* _REQUIRED WORK_: The stretch wanted below opens at the line containing "Sn (grey, 298" and closes at the line containing "Al(OH)3 (γ, gibbsite, 298". Please return it exactly, with no other lines.

* _RECORDS TO USE_:

With a forbidden gap of 1.66 eV, HfS1.36Se0.64 is a semiconductor. With a forbidden gap of 1.87 eV, BaHf0.057Zr0.943S3 is a semiconductor. $E_g$(HfGeTe₄) = 0.6 eV. For HfV₂Ga₄, the forbidden gap is zero.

Values from experiment

[lab-measured] Ti0.82Mn0.18 (Im-3m, bcc (βTi)): unit cell = a = 3.2 Å
[lab-measured] B2CN (orthorhombic): unit cell = a = 4.776 Å, b = 4.585 Å, c = 3.629 Å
Bi₂Ir₂O₇
Band-gap energy: 0 eV

Ge₂Ir₂La
Band-gap energy: 0 eV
Measured properties

By experiment, one obtains for PuSi2 a density of 9.1 g/cm³.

The gap is 2.44 eV for Sr2Sb2S3O2, 3.8 eV for Sr2GaNbO6, 3.34 eV for Ba1.25Sr0.75ZnWO6 and 5.7 eV for strontium bromoiodide (SrIBr).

## Pr (273 K)
Measured results
resistivity: 65.8 μΩ cm

## HfN
Measured results
resistivity: 26 μΩ cm

## Li (250 K)
Measured results
resistivity: 7.7 μΩ cm

## Au (300 K)
Measured results
resistivity: 2.238 μΩ cm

Experimental results

Mg3Si2O5(OH)4 (298 K) | experimental | standard entropy 54.96 cal/(mol K)
MoO3 (nonstoichiometric compound, 298 K) | experimental | standard entropy 18.6 cal/(mol K)
Yb (298 K) | experimental | standard entropy 14.3 cal/(mol K)
BaI2 (298 K) | experimental | standard entropy 39 cal/(mol K)
Ta (Im-3m, A2, 298 K) | experimental | standard entropy 9.9 cal/(mol K)
Fe(OH)3 (298 K) | experimental | standard entropy 23 cal/(mol K)
MoO2 (298 K) | experimental | standard entropy 11.1 cal/(mol K)
Na4SiO4 (298 K) | experimental | standard entropy 46.76 cal/(mol K)
CoCr2O4 (298 K) | experimental | standard entropy 29.1 cal/(mol K)
Sn (grey, 298 K) | experimental | standard entropy 10 cal/(mol K)
CeO2 | experimental | standard entropy 15.8 cal/(mol K)
Na4SiO4 (298 K) | experimental | standard entropy 46.8 cal/(mol K)
Al2Si2O5(OH)4 (halloysite, 298 K) | experimental | standard entropy 48.6 cal/(mol K)
CoAs2 (marcasite, 298 K) | experimental | standard entropy 22.2 cal/(mol K)
Al(OH)3 (γ, gibbsite, 298 K) | experimental | standard entropy 16.34 cal/(mol K)
CaTiSiO5 (sphene, 298 K) | experimental | standard entropy 30.9 cal/(mol K)
EuS (298 K) | experimental | standard entropy 21.89 cal/(mol K)
Ag2SO3 (298 K) | experimental | standard entropy 37.8 cal/(mol K)
BiCl3 (298 K) | experimental | standard entropy 45.3 cal/(mol K)
Ni3S2 (includes extrapolation below 51 K, 298 K) | experimental | standard entropy 32 cal/(mol K)
Fe3O4 (α (magnetite), derived from high-temperature equilibria, not calorimetric, 298 K) | experimental | standard entropy 35.73 cal/(mol K)
CdTe (298 K) | experimental | standard entropy 22.2 cal/(mol K)
Se (hexagonal (grey, metallic)) | experimental | standard entropy 10 cal/(mol K)
CaCO3 (R-3c, calcite, 298.15 K) | experimental | standard entropy 22.15 cal/(mol K)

Experiment gives Zr0.9Yb0.2O2.1 (ceramic, 10 mol% Yb2O3, in O2, for O, 923 to 1093 K) an activation energy of ionic conduction of 23 kcal/mol.
Experiments find that Ag8HgS2I6 (for Ag) has an activation energy of ionic conduction of 3 kcal/mol.
Experiments find that KCu4I5 (for Cu, 535 K) has an activation energy of ionic conduction of 3.7 kcal/mol.
Experiments find that Zr0.9Sm0.2O2.1 (ZrO2 + 10 mol% Sm2O3, for O) has an activation energy of ionic conduction of 22 kcal/mol.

- Ag (from temperature where cv = 2.856R, calorimetric): Debye temperature (measured) 215 K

Li4CdSn2S7
Band-gap energy: 2.59 eV

Na0.3K0.7Ag2PS4
Band-gap energy: 2.89 eV

SnS1.62Se0.38
Band-gap energy: 1.79 eV

CuLaPbS3
Band-gap energy: 1.5 eV

CdSnSBr2
Band-gap energy: 2.72 eV

GeS2
Band-gap energy: 3.4 eV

Q: What Néel temperature has been measured for RbNiCl3?
A: 11.1 K.

Q: What Néel temperature has been measured for GdMn2Ge2 (I4/mmm, ThCr2Si2 type, Mn sublattice, antiferromagnetic above 97 K)?
A: 365 K.

Task: give the experimental result for FeOOH (lepidocrocite, approximate).
Answer: Néel temperature 77 K

Task: give the experimental result for ErNi2B2C (incommensurate spin-density-wave order).
Answer: Néel temperature 6.8 K

Q: What Néel temperature has been measured for Ca2MnO4 (K2NiF4 type)?
A: 114 K.

Q: What Néel temperature has been measured for SmAg2In (Fm-3m, L2_1 (Heusler))?
A: 4.5 K.

Task: give the experimental result for CeAuSb2 (P4/nmm).
Answer: Néel temperature 5.6 K

Task: give the experimental result for CuFeS2 (I-42d).
Answer: Néel temperature 815 K

Task: give the experimental result for CoF2 (quoted for crystal lightly doped with Mn).
Answer: Néel temperature 37.7 K

Task: give the experimental result for Cs2FeF5(H2O) (Cmcm).
Answer: Néel temperature 2.4 K

Task: give the experimental result for Mn3GaC.
Answer: Néel temperature 153 K

Q: What Néel temperature has been measured for Ba2Cu3O4Cl2 (Cu sublattice of the cuprate-like CuO2 planes)?
A: 330 K.

Q: What Néel temperature has been measured for TbFeO3 (perovskite)?
A: 652 K.

Task: give the experimental result for La0.35Ca0.65MnO3 (Pnma, CE-type magnetic structure, charge-ordered below 275 K).
Answer: Néel temperature 160 K

Task: give the experimental result for EuTe (approximate value).
Answer: Néel temperature 10 K

Task: give the experimental result for YbMo6S8 (Chevrel phase).
Answer: Néel temperature 2.6 K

Some typical values of the band gap are 0.13 eV for CeFe4P12, 0 eV for CeIr2, 0 eV for CeOs2 and 1.69 eV for CeV2BiO8.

For VRu, the gap is zero.

E_g(ScV0.1P0.9O4) = 4.24 eV.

Measured properties

Zn0.95Mg0.05TiO3 (ceramic, microwave frequency, sintered at 900 C) by measurement -> static permittivity 21
Pb0.94Sr0.05La0.01(Zr0.60Ti0.40)O3 (ceramic, perovskite, poled, free (constant stress), along poling axis, at 1 kHz, 97-98% dense) by measurement -> static permittivity 487
LiF (at 100 Hz to 10 MHz, 353 K) by measurement -> static permittivity 9.11
Ca0.1Nd0.9Mg0.45Ti0.55O3 (ceramic, microwave frequency) by measurement -> static permittivity 42
GaSb (F-43m, zincblende, 300 K) by measurement -> static permittivity 15.7
Sr0.50Ba0.50Nb2O6 (tungsten bronze, at 15 MHz, along c, 298 K) by measurement -> static permittivity 450
SrAl0.5Ta0.5O3 (ceramic, approximate, microwave frequencies) by measurement -> static permittivity 12
Li0.5Bi0.5MoO4 (ceramic, at microwave frequency) by measurement -> static permittivity 44.4
MgO (ceramic, technical ceramic, at 48-62 Hz) by measurement -> static permittivity 10
Ba0.7Sr0.3TiO3 (film, 300 nm film, MOD, Au and Pt electrodes) by measurement -> static permittivity 563
Ba0.917Ca0.083TiO3 (ceramic, poled ceramic, free (constant stress), perpendicular to poling axis, in the basal plane) by measurement -> static permittivity 1280
Sr0.4Ca0.6TiO3 (ceramic, at microwave frequency) by measurement -> static permittivity 218
La(Mg0.5Sn0.5)O3 (ceramic, microwave frequency) by measurement -> static permittivity 20.1
Pb0.45Ca0.55Fe0.475Nb0.475Sn0.05O3 (ceramic, perovskite, at microwave frequencies) by measurement -> static permittivity 86
Se (amorphous, at 1 kHz) by measurement -> static permittivity 6.7
CdSe (6mm, constant stress, in the basal plane, 298 K) by measurement -> static permittivity 9.7
As2S3 (amorphous, 10^3-10^6 Hz) by measurement -> static permittivity 8.1
Sm(Mg0.5Ti0.5)O3 (ceramic, at microwave frequency) by measurement -> static permittivity 25
CdSe (in the basal plane, 300 K) by measurement -> static permittivity 9.3
MgO (ceramic, at 8.5 GHz, density 3.30 g/cm3, not fully dense) by measurement -> static permittivity 9.72
GaN (hexagonal, neither constant stress nor constant strain, along c) by measurement -> static permittivity 10.4
Al2O3 (low audio frequency, representative value, 298 K) by measurement -> static permittivity 8.8
BeO (ceramic, sintered, specific gravity 2.90, at 1 MHz, 298 K) by measurement -> static permittivity 6.8
SiO2 (amorphous, film, CVD film) by measurement -> static permittivity 4.2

Al1.02Ga0.98As2 (F-43m, photoluminescence, 2 K) | experimental | band gap 2.1 eV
Table 8. Band gap of some solids
Material	$E_g$ (eV)
LuGa3	0
LuRh2	0
Lu0.5Pr0.5VO4	3.21
Lu0.5Er0.5VO4	3.68
lutetium manganite (LuMnO3)	1.1
lutetium(III) iodide	4.2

Measured properties

As measured, Sr2Mn3As2O2 (I4/mmm) is found to have a unit cell of c = 18.84 Å.
As measured, BaTe (Fm-3m, powder) is found to have a unit cell of a = 6.99 Å.
As measured, Na2Zn3GeAs4 (P-3m1, 173 K) is found to have a unit cell of a = 4.095 Å, c = 7.446 Å.
CoC4N9H5 (P21/c, 293 K) was studied experimentally, and its unit cell equals 10.83 Å³ per atom.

Experimental results

Experiment gives Na0.375Bi0.375Sr0.25Ti0.995Nb0.005O3 (ceramic, perovskite) a breakdown field of 83 kV/cm.
Experiment gives CaTiO3 (ceramic, spark plasma sintered, fine-grained, approximate) a breakdown field of 910 kV/cm.
Experiments find that Na0.5Bi0.5Ti0.99Mn0.01O3 (film) has a breakdown field of 2310 kV/cm.
Experiment gives Bi0.5Na0.5TiO3 (film, perovskite, sol-gel film on LaNiO3/Si) a breakdown field of 1780 kV/cm.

* _RESULT OF THE TASK_:
Sn (grey, 298 K) | experimental | standard entropy 10 cal/(mol K)
CeO2 | experimental | standard entropy 15.8 cal/(mol K)
Na4SiO4 (298 K) | experimental | standard entropy 46.8 cal/(mol K)
Al2Si2O5(OH)4 (halloysite, 298 K) | experimental | standard entropy 48.6 cal/(mol K)
CoAs2 (marcasite, 298 K) | experimental | standard entropy 22.2 cal/(mol K)
Al(OH)3 (γ, gibbsite, 298 K) | experimental | standard entropy 16.34 cal/(mol K)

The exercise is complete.